Page text -
Skip to content

Readers

Readers are a type of Step that read data from a source based on the input parameters and stores the result in self.output.df.

For a comprehensive guide on the usage, examples, and additional features of Reader classes, please refer to the reference/spark/steps/readers section of the Koheesio documentation.

koheesio.spark.readers.Reader #

Base class for all Readers

A Reader is a Step that reads data from a source based on the input parameters and stores the result in self.output.df (DataFrame).

When implementing a Reader, the execute() method should be implemented. The execute() method should read from the source and store the result in self.output.df.

The Reader class implements a standard read() method that calls the execute() method and returns the result. This method can be used to read data from a Reader without having to call the execute() method directly. Read method does not need to be implemented in the child class.

Every Reader has a SparkSession available as self.spark. This is the currently active SparkSession.

The Reader class also implements a shorthand for accessing the output Dataframe through the df-property. If the output.df is None, .execute() will be run first.

df property #

df: Optional[DataFrame]

Shorthand for accessing self.output.df If the output.df is None, .execute() will be run first

execute abstractmethod #

execute()

Execute on a Reader should handle self.output.df (output) as a minimum Read from whichever source -> store result in self.output.df

Source code in src/koheesio/spark/readers/__init__.py
@abstractmethod
def execute(self):
    """Execute on a Reader should handle self.output.df (output) as a minimum
    Read from whichever source -> store result in self.output.df
    """
    # self.output.df  # output dataframe
    ...

read #

read() -> Optional[DataFrame]

Read from a Reader without having to call the execute() method directly

Source code in src/koheesio/spark/readers/__init__.py
def read(self) -> Optional[DataFrame]:
    """Read from a Reader without having to call the execute() method directly"""
    self.execute()
    return self.output.df

Task objective -
Answer these from the page text on Koheesio Readers.
1. Under what name does every Reader have its SparkSession available?
2. What will be run first if the output.df is None when the df property is used?
3. Which file is given for the source code of the read method?

Data below -
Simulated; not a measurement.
{"formula": "CaMg2In", "space_group": "F-43m", "property": "relaxed structure and formation energy", "method": {"name": "r²SCAN", "program": "dft", "known_error": "On alloys and other crystals with few anions or none in our tests, it missed measured formation enthalpies by 0.05 eV per atom and volumes by 1.5% on average. Its competing phases and elements may have used any of our builds. Put on one zero, their energies agreed within 0.13 meV per atom in nine of ten, but about one magnetic run in fifty ended in another state."}, "notes": ["A learned potential took the relaxation's first steps, and DFT finished it. No distortion of lower symmetry was looked for, except any that an order of spins or orbitals brings, so the crystal may be unstable against one.", "The hull is built from a list of measured and predicted phases of these elements, in the same method. Most of those were relaxed by a learned potential and then loosely by DFT, which in a few left the potential's cell as it was.", "The states at the Fermi level are averaged over about 0.1 eV.", "A label such as Mg1 counts that element's sites, in the structure's order.", "The formation energy is relative to fcc Ca, hcp Mg and tetragonal In."], "structure": {"cell": {"a": 7.352}, "sites": [["Ca", "4a", 0, 0, 0], ["Mg", "4b", 0.5, 0.5, 0.5], ["Mg", "4c", 0.25, 0.25, 0.25], ["In", "4d", 0.75, 0.75, 0.75]], "relaxed_in": "r²SCAN", "before_relaxation": {"source": "a calculated one from the Alexandria database", "space_group": "F-43m", "cell": {"a": 7.383}, "sites": [["Ca", "4a", 0, 0, 0], ["Mg", "4b", 0.5, 0.5, 0.5], ["Mg", "4c", 0.25, 0.25, 0.25], ["In", "4d", 0.75, 0.75, 0.75]]}}, "values": {"formation_energy_eV_per_atom": -0.262, "energy_above_hull_meV_per_atom": 52, "cohesive_energy_eV_per_atom": 2.24, "band_gap_eV": 0.0, "states_at_fermi_level_per_eV_per_atom": 0.3, "unenhanced_sommerfeld_coefficient_mJ_per_K2_per_mol_of_atoms": 0.71, "density_g_per_cm3": 3.4, "volume_Å3_per_atom": 24.83, "magnetic_order": "none", "dimensions_of_bonding": 3, "is_polar": false, "nearest_neighbours_Å": {"Ca–In": 3.18, "Ca–Mg": 3.18, "Mg–Mg": 3.18}, "neighbours": {"Ca": "10 Mg (4 at 3.18 and 6 at 3.68 Å) and 4 In at 3.18 Å", "Mg1": "4 Mg at 3.18 Å, 4 In at 3.18 Å and 6 Ca at 3.68 Å", "Mg2": "4 Mg at 3.18 Å, 4 Ca at 3.18 Å and 6 In at 3.68 Å", "In": "4 Ca at 3.18 Å and 10 Mg (4 at 3.18 and 6 at 3.68 Å)"}, "lowest_mixture_of_other_formulas": [{"formula": "CaMgIn", "space_group": "P-62m", "share_of_atoms": 0.75, "formation_energy_eV_per_atom": -0.419, "structure_is_from": "OQMD"}, {"formula": "Mg", "share_of_atoms": 0.25}], "energy_above_that_mixture_meV_per_atom": 52}, "notes_on_the_results": {"notes": ["Another structure of this formula, one from Alexandria in space group Pmmn, lies 22 meV per atom below the crystal. That structure has a formation energy of −0.285 eV per atom and 26.3 Å³ per atom, and is listed with 8 atoms in its primitive cell. On its own mesh of k-points, that structure's gap is zero in r²SCAN.", "No lower state came from starting with parallel or opposed spins."]}, "run_times": {"relaxation_and_ground_state": ["The learned potential PET-MAD, first guess at the structure, which DFT may not use (4 atoms): 9 s on 4 vCPUs (AMD EPYC).", "r²SCAN single point, 8 runs: from 4 s (4 atoms, 7×7×7 k-mesh, light settings) to 18 s (8 atoms, 256 k-points, spin-polarised, light settings) on 4 vCPUs (Intel Xeon), summing to 75 s.", "r²SCAN relaxation, 2 runs (4 atoms): 8 s (7×7×7 k-mesh, 2 steps) and 19 s (13×13×13 k-mesh, 4 steps) on 4 vCPUs (Intel Xeon).", "r²SCAN single point with band energies (4 atoms, 432 k-points, bands at 96 k-points): 17 s on 4 vCPUs (Intel Xeon).", "Together these used 8.5 vCPU-minutes."]}}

The completed task -
1. self.spark
2. .execute()
3. src/koheesio/spark/readers/__init__.py